By enhancing transaction transparency, facilitating real-time monitoring, and enabling seamless communication between stakeholders, this centralised platform aims to foster fair competition among factors and potentially reduce financing costs.
The role of the electronic platform would be twofold. First, it would facilitate a multi-funder approach, allowing smaller or new players to access the factoring market by alleviating the significant costs associated with required technical infrastructure. Second, it aims to introduce competition through a marketplace approach on the electronic platform.
Moreover, as factoring may be perceived as a risky undertaking, risk-sharing and insuring practices are not easily accessible. However, the registry and platform will support factoring companies in mitigating risks by enabling them to use data to better evaluate customers, thereby promoting stability in the sector.
The work on the design of the electronic platform is currently underway in close cooperation with the IFC. Simultaneously, efforts to find a prospective financier for the platform are ongoing. The ownership of the electronic platform is likely to take the form of a Public-Private Partnership, where the state will collaborate with international organizations to deploy and operate factoring transactions, and potentially expand to include other trade finance products following secured transaction reform.
Importantly, the draft law does not mandate the existence of a centralised or state-owned platform. The Draft Law on Factoring, incorporating all the aforementioned legal and technical provisions, is expected to be enforced in early 2025.
In addition to current regulatory efforts and planned technological improvements in factoring, a credit information bureau plays a crucial role in Georgia’s financial ecosystem. Registered with the National Bank of Georgia, Creditinfo Georgia JSC is the country’s sole credit bureau. Its functions include collecting, storing, processing, and issuing credit information about both individual persons and corporate entities, which includes details of loans and other obligations to form the user’s credit history.
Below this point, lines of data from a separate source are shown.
DFT results

6H-zinc sulfide, initial space group P63mc, form 2 by PET-MAD-S 1.6 (machine-learned potential) → ΔE relative to P63mc (form 1) -0.52 meV per atom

{"formula": "LaPdMnGe2", "sg": "I-4m2", "case": "at 5 GPa", "xc": "HSE06", "calculated E_gap [eV]": 0.00}
{"formula": "Ta2Cu", "sg": "P21/m, #11", "xc": "GGA-PBEsol", "calculated E_gap [eV]": 0.00}
{"formula": "TaAlC2", "sg": "P4/mmm, #123", "case": "fixed HfAlC2 cell", "xc": "HISS+SOC", "calculated E_gap [eV]": 0.00}
{"formula": "Co2AlSi2", "sg": "P-3m1", "case": "+3% biaxial strain in the (0001) plane, other dimensions held", "xc": "MS-PBEl", "calculated E_gap [eV]": 0.00}
{"formula": "RhAl", "sg": "P213, #198", "xc": "r²SCAN+SOC", "calculated E_gap [eV]": 0.00}
{"formula": "Mg2Au4SeS7", "sg": "P1, #1", "xc": "HSE06", "calculated E_gap [eV]": 1.35}
{"formula": "MgHfZrPd", "sg": "P4mm, #99", "xc": "r²SCAN+SOC", "calculated E_gap [eV]": 0.00}
{"formula": "Ca2AlAsO6", "sg": "Fm-3m, #225", "case": "fixed Sr2AlAsO6 cell", "xc": "M11-L", "calculated E_gap [eV]": 1.88}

First-principles data

| Crystal | Space group | System | Functional | Result |
|---|---|---|---|---|
| tetragonal Au9AgIn2 intermetallic | I4/mmm | I4/mmm order with 67% unlike pairs | SevenNet-0 (machine-learned potential) | volume 18.7 Å³ per atom |
| tetragonal sodium lanthanum ruthenium oxide NaLaRu2O6 | P4/mmm | - | PBEsol | density of states within about 0.2 eV of the Fermi level 0.685 states/eV per atom; spin polarisation near the Fermi level 7.35 %; largest spin moment on one atom 0.217 μB |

Simulation summary

r2SCAN meta-GGA gives the point defect Co_i in monoclinic HfO2 in P2_1/c, no. 14 (net spin 1 μB at charge -2 and 0 μB at charge -3) (remark: one charge is never the lowest (negative U); may be a broken-symmetry spin state; such values missed their lab check) a relaxation energy in charge state -2, from the equilibrium geometry of charge state -3 of 0.84 eV, a SHR in charge state -2, from the geometry of charge state -3 of 28, an effective vibrational quantum ħΩ at charge -2 along the generalized coordinate Q between charge states -2 and -3 of 23 meV, a relaxation energy in charge state -3, from the equilibrium geometry of charge state -2 of 0.82 eV, a SHR in charge state -3, from the geometry of charge state -2 of 26 and an effective vibrational quantum ħΩ at charge -3 along the generalized coordinate Q between charge states -2 and -3 of 24 meV. HISS gives Al on Si's site next to Au on Si's site in diamond cubic Si in Fd-3m (net spin 1 μB at charge +1 and 2 μB at charge 0) (remark: the spin is unsure; such values missed their lab check) a relaxation energy in charge state +1, from the equilibrium geometry of charge state 0 of 0.09 eV, a SHR in charge state +1, from the geometry of charge state 0 of 6.0, an effective vibrational quantum ħΩ at charge +1 along the generalized coordinate Q between charge states +1 and 0 of 16 meV, a relaxation energy in charge state 0, from the equilibrium geometry of charge state +1 of 0.11 eV, a SHR in charge state 0, from the geometry of charge state +1 of 6.8 and an effective vibrational quantum ħΩ at charge 0 along the generalized coordinate Q between charge states +1 and 0 of 16 meV. HISS predicts that the point defect Mg_Si in α-quartz SiO2 (net spin 0 μB at charge 0 and 1 μB at charge -1) (remark: it has rearranged away from the named sites; a lower electronic state was found; such values missed their lab check) has a relaxation energy in charge state 0, from the equilibrium geometry of charge state -1 of 3.30 eV and a relaxation energy in charge state -1, from the equilibrium geometry of charge state 0 of 6.22 eV. HISS gives C_Si-H_i in beta-Si3N4 (net spin 0 μB at charge -1 and 1 μB at charge -2) (remark: it has rearranged away from the named sites; one charge is never the lowest (negative U); such values missed their lab check) a relaxation energy in charge state -1, from the equilibrium geometry of charge state -2 of 2.17 eV.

Calculations on a (112̄0)-oriented ScVB₄ surface [#191] (9.1 Å slab) with HSE06 hybrid DFT yield a calculated Eg of 0.00 eV.
Calculations on a film with its surfaces parallel to the (100) planes of Sc₆CN₂ (about 14 Å thick, orientation given in the ordered crystal's axes, with gallium in place of the outermost scandium) with HSE06 hybrid DFT yield a calculated Eg of 0.00 eV.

First-principles data

Q: What does PET-OMat-S (machine-learned potential) give for Rh₂Pd₃ [I4/mmm]?
A: The V/N is 15 Å³/atom.

Q: What does PBEsol give for Rh₃Ni [P6̄m2] (remark: not the ground state; doubtful)?
A: The C13 is 189.5 GPa, the C33 is 451.8 GPa, the C44 is 77.94 GPa, the directionally averaged bare plasma frequency is 6.612 eV, the in-plane Drude plasma frequency is 6.561 eV and the free-carrier plasma energy in the c direction is 6.712 eV.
According to r2SCAN ΔSCF on r2SCAN+rVV10 geometries, a Hf atom (in C6H16HfN2; bonded to 2 N, and to 3 O of the surface) of the adsorbed product of the step O-H* + O-Hf(NEtMe)3* → (O)2Hf(NEtMe)2* + HNEtMe (earlier: Hf(NEtMe)4 binds at O-H and loses NEtMe as HNEtMe) on hydroxylated monoclinic HfO2(-111) surface (2.3 terminal OH/nm², 2.3 bridging OH/nm²) (at a coverage of 0.76/nm²) (remark: its lab check passed, but had no case like this; its calibration, in a metal, may not carry over; the product may have lower forms; less sure for a transition metal in a compound) has a core-level Hf 4f7/2 binding energy (from the vacuum level of the adsorbate-free surface, calibrated to one measured line) of 20.57 eV.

transition-state theory on ωB97M-V//r²SCAN+rVV10 run on dried amorphous SiO2, with strained, exposed Si and 1.4 free OH per nm², reaction Ge2H6 → GeH3* + GeH3* (opening one of the surface's Si-O bonds), 1.45 nm² cell, gas at 10 Pa (remark: r2SCAN+rVV10 missed its lab check on sticking probabilities; one patch of a glass that a learned potential made; the slab has a lower form; with estimated vibrations) finished: log10 of the rate constant of the reaction from the adsorbed state in s⁻¹ (250 °C) = -2.5
transition-state theory on rev-vdW-DF2//r²SCAN+rVV10 run on amorphous Al2O3 with 7.2 OH per nm², reaction MoO2Br2 → MoO2Br* + Br*, 1.11 nm² cell, gas at 10 Pa (remark: this method missed its lab check on sticking probabilities; includes a surface proton's move; one patch of a glass that a learned potential made; other bonds change too; the slab has a lower form; with estimated vibrations) finished: log10 of the rate constant of the reaction from the adsorbed state in s⁻¹ (250 °C) = 1.8
transition-state theory on ωB97M-V//r²SCAN+rVV10 run on amorphous HfO2 with 6.7 OH/nm², reaction O-H* + Ru(tmm)(CO)3 → O-Ru(CO)3(tmm·H)* (Ru(tmm)(CO)3 = tricarbonyl(trimethylenemethane)ruthenium) at a full inhibitor layer of aniline (bound by aniline + OH* → C6H6N* + H2O; 4.2 per nm²), at a gas pressure of 10 Pa, in a 1.19 nm² simulation cell (remark: not checked against measurements; from a constrained structure, not a true saddle; one patch of a glass that a learned potential made; with estimated vibrations) finished: log10 of the rate constant of the reaction from the adsorbed state in s⁻¹ (250 °C) = -33.7
transition-state theory on ωB97M-V//r²SCAN+rVV10 run on a-Si3N4 with 4.3 NH2/nm² and 4.3 NH/nm², reaction Ru(dmbd)(CO)3 → Ru(dmbd)(CO)2* + CO (Ru(dmbd)(CO)3 = tricarbonyl(2,3-dimethylbutadiene)ruthenium) at a full inhibitor layer of acetic acid (bound by AcOH + NH2* → C2H3O2* + NH3; 4.3 per nm²), at a gas pressure of 10 Pa, in a 1.16 nm² simulation cell (remark: not checked against measurements; a spectator ligand has slipped on or left its metal; its edge-sharing tetrahedra may be unusually reactive; one patch of a glass that a learned potential made; the slab has a lower form; with estimated vibrations) finished: log10 of the rate constant of the reaction from the adsorbed state in s⁻¹ (250 °C) = -10.4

Calculated properties

At the DFT-PBE level, RhCo in P-6m2 shows an a-axis lattice constant of 2.659 angstrom, a lattice parameter c of 4.202 angstrom, a crystal density of 10.44 g/cm3, an avg. NN distance r_NN of 2.602 angstrom and a shortest nearest-neighbor distance of 2.602 angstrom.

Computed values

According to HLE16, a (100) slab of Ca4GeS5 (I4) (d_slab = 4.4 Å) has an electron affinity of 3.69 eV. According to HSE06, a (11-20) slab of ordered In0.2Ga0.8P (R3m) (d_slab = 5.9 Å) has an electron affinity of 4.72 eV. According to HISS, the (110) surface of NaMnSi2O6 (C2/c) (12.6 Å film) has an electron affinity of 4.43 eV. According to r2SCAN, a (311) slab of gray tin (tin) (H-capped slab of thickness 9.9 Å) has an electron affinity of 3.97 eV. At the optB88-vdW level, a two-dimensional structure of LuSbI6 (C2) (1-layer-thick film) shows an electron affinity of 3.63 eV. According to r2SCAN+rVV10, a sheet of NiBi2F8 (C2/m) (1 layer) (remark: not the ground state) has an electron affinity of 5.00 eV. According to PBEsol, a (001) slab of Al2VO5 (Cmcm) (d_slab = 9.6 Å) has an electron affinity of 4.54 eV. According to BEEF-vdW, a (010) slab of ordered In0.2Ga0.8As (Cm) (d_slab = 8.1 Å) has an electron affinity of 4.08 eV. At the r2SCAN level, a (100) slab of Li3NbO4 (lithium orthoniobate) (I4/mmm) (d_slab = 10.2 Å) shows an electron affinity of 4.54 eV. At the HISS level, the (010) surface of ScAsTe (Pnma) (7.8 Å film) shows an electron affinity of 4.17 eV. At the HSE06 level, the (110) surface of Sr2P2O7 (C2/m) (11.4 Å film) shows an electron affinity of 0.89 eV. At the HSE12 level, a two-dimensional structure of BiSeI (bismuth selenoiodide) (P21/m) (2 ML) shows an electron affinity of 4.42 eV. Experimentally, BiSeI (Pnma) has an electron affinity of 4.1 eV (film, UPS ionisation energy minus the measured optical gap). According to LDA, a (100) slab of monoclinic hafnia (d_slab = 5.0 Å) has an electron affinity of 4.09 eV. In experiments on HfO2 (phase not stated), the electron affinity is 2.5 eV. At the TASK level, a two-dimensional structure of HgI2 (mercuric iodide) (I41/amd) (2 ML) shows an electron affinity of 4.24 eV. According to HSE06, the (010) surface of Li2ZrO3 (Cmmm) (9.5 Å film) has an electron affinity of 1.66 eV. According to HSE06, a (010) slab of AgCoF4 (Cmmm) (d_slab = 14.5 Å) (remark: not the ground state) has an electron affinity of 5.92 eV. At the LDA level, a two-dimensional structure of CuTeSeCl (P21/c) (2 ML) shows an electron affinity of 4.36 eV. According to HISS, a (110) slab of Tl2Cu2SnSe4 (Fmm2) (d_slab = 4.0 Å) has an electron affinity of 4.07 eV. According to PBEsol, a (101) slab of Cd2GeSe4 (I-42m) (d_slab = 5.2 Å) has an electron affinity of 3.84 eV. According to HSE06, a sheet of SiC has an electron affinity of 2.10 eV. According to HSE06, a (10-10) slab of In2Ga4As3Sb3 (P31m) (d_slab = 12.7 Å) has an electron affinity of 3.80 eV. At the r2SCAN+rVV10 level, the (11-20) surface of BiSF (P63mc) (8.1 Å film) shows an electron affinity of 3.52 eV. At the optB86b-vdW level, a two-dimensional structure of Y2CI2 (P-3m1) (2 ML) shows an electron affinity of 4.76 eV. At the r2SCAN+D3(BJ) level, a (11-20) slab of hexagonal delafossite YCuO2 (d_slab = 8.8 Å) shows an electron affinity of 1.58 eV.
Calculated properties

Within DFT-r2SCAN, indium orthotantalate (space group Cmcm, orthorhombic) is found to have a compression modulus of 76 GPa. As measured, InTaO4 (wolframite, P2/c) has a bulk modulus of 179 GPa.
CuAlSeS (space group I2₁2₁2₁, orthorhombic) was studied in r2SCAN+rVV10, where its compression modulus equals 83 GPa.
Within r2SCAN+U, CdMn₁₅O₄F₂₄ (space group Cm, monoclinic) is found to have a compression modulus of 110 GPa.
V₂W₄Mo₃ (space group P3̄m1, trigonal) was studied in DFT-r2SCAN, where its compression modulus equals 279 GPa.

Within HSEsol, rhombohedral In4P3Sb (space group R3m) is found to have a mean atomic volume of 27.1 Å^3/atom.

formula & space group & functional & remark & volume [Å³/atom] \\
\hline
CdSnS2 & #186 & PBEsol & - & 25 \\
ordered Si2Se0.75S0.25 & #8 & rev-vdW-DF2 & doubtful: it relaxed to a cell whose proportions differ from the given one's by over 8% & 22 \\
ScTaO4 & #4 & MACE-MPA-0 (machine-learned potential) & - & 11 \\
Cs2RbCr3Se6 & #8 & PBEsol & - & 25 \\
MnFe4 & P-1 & PBEsol & - & 11 \\
V4Co5RhPt2 & #8 & MACE-MPA-0 (machine-learned potential) & - & 13 \\
Nb4CoAg2 & #65 & HSE06 & - & 16 \\
CaMgBi & I4/mmm & PET-OMat-S (machine-learned potential) & - & 29 \\
Pb2SnSTeSe & #8 & PBEsol & - & 28 \\
Fe5Si & #65 & PET-OMat-S (machine-learned potential) & - & 11 \\
ordered Sc2Te0.5Se0.5 & #63 & PBEsol & - & 20 \\
Mg2Y3In & #164 & PET-MAD-S 1.6 (machine-learned potential) & - & 27 \\
Zr6VSb2 & #189 & HSE06 & - & 22 \\
Pb6Te3SeBr4 & #1 & PET-MAD-S 1.6 (machine-learned potential) & - & 38 \\
Cr12Sn3Si & Fm-3 & HISS & - & 12 \\
Ba2Fe3CuGa10 & #8 & PET-OMat-S (machine-learned potential) & - & 19 \\
Ba3SrCu2Si4O14 & #8 & PBEsol & - & 15 \\
Hf3FeRh2 & #123 & PBEsol & - & 16 \\
NdScO4 & #8 & PBEsol & - & 12 \\
Ca3Au3PSb2 & #189 & PBEsol & - & 22 \\
LaNi2Pt2Ga6 & Amm2 & r²SCAN & - & 16 \\
Zr2ScIr6Co3 & C2/m & r²SCAN & - & 15 \\
CaCuO2 & #65 & PBEsol & - & 12 \\
MgGeSb2 & #156 & WC & - & 32 \\
Y3NpSb4 & #221 & HSE06 & - & 30 \\
Sc8As3PSb4 & #139 & r2SCAN+SOC & - & 23 \\
Cd2Hg2S3Se & #6 & SevenNet-l3i5 (machine-learned potential) & - & 28 \\
Ca4Ir4Ga2SiGe & #107 & r2SCAN+SOC & - & 20 \\
Fe3Co2Pd & #123 & r2SCAN+rVV10 & - & 12 \\
Rb2Na2Cd2TeSe3 & #6 & vdW-DF-cx & - & 31 \\
SrIr4In6 & #121 & PBEsol & - & 22 \\
Mn8Co4Si3Ge & #215 & PET-OMat-S (machine-learned potential) & - & 11 \\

When Y incorporated on the Hf sublattice neighboring Sc incorporated on the Hf sublattice in o-hafnium oxide (Pca21, No. 29) is calculated with DFT-HSE06 (remark: the host may rearrange around Sc_Hf–Y_Hf(0)), the magnetic moment (q = 0) is 0 μ_B.
We ran r2SCAN+rVV10 on a sulvanite-type copper vanadium telluride(100) slab (P-43m, No. 215) (a half-occupied layer of Cu termination above 2 Te, from the bulk band edges) and found that its E_vac − E_VBM is 4.40 eV.
We ran PBE0 on Ti incorporated on the Al sublattice neighboring Ge incorporated on the Al sublattice in α-alumina (R-3c, No. 167) (remark: some electrons of Ge_Al–Ti_Al(-3) may be the host's own) and found that its (2-/3-) CTL above the VBM is 8.24 eV and its (3-/4-) CTL above the VBM is 8.27 eV.
When a random mixed crystal of Ga1.5Fe0.5O3 (R-3c, No. 167) is calculated with r2SCAN+U, the ΔH_f is -2.03 eV/atom.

compound	symmetry	case	theory	remark	result
CaMnSb2	No. 129	-	PBEsol	not the ground state	net magnetization 0.77 μB per atom
HfCoNi4	No. 216	neutral Hf vacancy (VHf), 24-atom cell	HSE06	-	mean density of states in a window of roughly ±0.4 eV centred on EF 0.445 states/eV per atom; spin polarization near EF -48.97 %; net spin magnetic moment per cell 14.49 μB; highest spin magnetic moment among all atomic sites 2.391 μB
Pt2Ni5Ga2	C2/m	-	PET-OMat-S (machine-learned potential)	-	bulk modulus K 188 GPa
BaSbO2Cl	No. 63	(100)-oriented surface, 5.8 Å film	r2SCAN+D3(BJ)	-	electron affinity χ 3.40 eV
First-principles data

Q: What does DFT (r2SCAN) give for MoN₃Ta₂ (P-6m2, No. 187) (remark: without LO-TO splitting)?
A: The highest zone-center phonon frequency is 605 cm⁻¹.

Q: What does MEAM (force field) give for gamma AlTi (under biaxial strain of -1.5% in the (001) plane) (remark: without LO-TO splitting)?
A: The highest zone-center phonon frequency is 397 cm⁻¹.

Q: What does PET-MAD-S 1.6+D3(BJ) (machine-learned potential) give for Al2NP (R3m) (remark: without LO-TO splitting)?
A: The highest zone-center phonon frequency is 683 cm⁻¹.

Q: What does DFT (PBEsol) give for ordered Cd₀.₅Hg₀.₅S (P3m1, No. 156) (2 GPa) (remark: without LO-TO splitting)?
A: The highest zone-center phonon frequency is 305 cm⁻¹.

Q: What does DFT (PBEsol) give for AlB2-type B₂V (+0.75% uniaxial deformation along [11-20]) (remark: without LO-TO splitting)?
A: The highest zone-center phonon frequency is 940 cm⁻¹.

Task: estimate the DFT (r2SCAN) result for CuRh (P-3m1, No. 164) (fixed RuRh cell) (remark: without LO-TO splitting).
Answer: highest zone-center phonon frequency 220 cm⁻¹

Q: What does DFT (PBEsol) give for B3 BeS (9 GPa) (remark: without LO-TO splitting)?
A: The highest zone-center phonon frequency is 645 cm⁻¹.

Q: What does PET-MAD-S 1.6 (machine-learned potential) give for Ba₂ClCuO₂ (R-3m, No. 166) (uniaxial strain ∥ [0001]: +1.5%, transverse dimensions constant) (remark: without LO-TO splitting)?
A: The highest zone-center phonon frequency is 644 cm⁻¹.

Task: estimate the DFT (PBEsol) result for α-B₂Mo (remark: without LO-TO splitting).
Answer: highest zone-center phonon frequency 866 cm⁻¹

Q: What does GFN1-xTB (tight binding) give for NbTi3N4 (Cmmm) (remark: without LO-TO splitting)?
A: The highest zone-center phonon frequency is 511 cm⁻¹.

In the lab, La2O3 (P-3m1) at ambient pressure shows a highest zone-centre phonon of 408 cm⁻¹ (single crystal, Raman spectroscopy).
Task: estimate the DFT (PBEsol) result for A-type La₂O₃ (10 GPa) (remark: without LO-TO splitting).
Answer: highest zone-center phonon frequency 466 cm⁻¹

Task: estimate the spline MEAM (force field) result for alpha-Ti (P63/mmc) (-1.2% biaxial strain in the (0001) plane) (remark: without LO-TO splitting).
Answer: highest zone-center phonon frequency 217 cm⁻¹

Within DFT-PBEsol, a 3-atom ruthenium cluster on the bare (0001) face of β-Si3N4 (not reacted with the substrate) (remark: the same calculation in r2SCAN+rVV10 missed its lab check; an atom lies within the surface; the surface is metastable, as it has a lower form) is found to have an energy of the heaped or upright form less the flat-lying form of 1.52 eV. polar orthorhombic (Pca21) HfO2 with In on 6.25% of the cation sites and Nb on 6.25% of the cation sites (zero stress, single Hf28In2Nb2O64 SQS, lowest-energy unconstrained switching path found, 32 f.u. reversed) was studied in DFT-PBEsol (remark: not checked against measurements), where its polarisation switching barrier equals 50.0 meV per formula unit.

Computed values

DFT (r2SCAN) predicts that the (111) Hf₂BN surface (Cmcm, no. 63) has a vacuum work function of 3.19 eV.
r²SCAN+rVV10 gives the (110) surface of HfRuTe (F-43m) an E_vac − E_VBM of 3.91 eV.
DFT (r2SCAN) gives a neutral Fe vacancy in LiFeIr3Al (P-6) (Fe-rich) a defect formation energy of 1.10 eV.
r²SCAN+rVV10 gives the (101̄0) AlSb₃ surface (P6₃mc, no. 186) an E_vac − E_VBM of 4.91 eV.
DFT (r2SCAN) gives the (301) surface of Mo3NiPt2 (P21/m) (no spin) a surface energy σ of 2.61 J/m2.
hybrid DFT (HSE06) gives NaSr₄YB₄O₁₂ (P2/m, no. 10) a net magnetization of 0.00 μB/atom.
DFT (r2SCAN) gives Nb₃AcO₉ (Pna2₁, no. 33) a mass per unit volume of 6.64 g/cm³, a formation energy with respect to competing phases of -11 meV/atom and a cohesive energy (E_coh) of 6.87 eV per atom.
HSEsol predicts that BeAl4GeN6 (P21) has a calculated band gap of 5.33 eV.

The bureau ensures customer consent before sharing any related information with third parties. Additionally, it provides financial sector representatives and other users with insights into how customers manage their financial obligations.
Based on this credit history, the bureau determines and reports the customer’s credit score and rating, offering interested parties an assessment of the associated lending risk and the likelihood of repayment.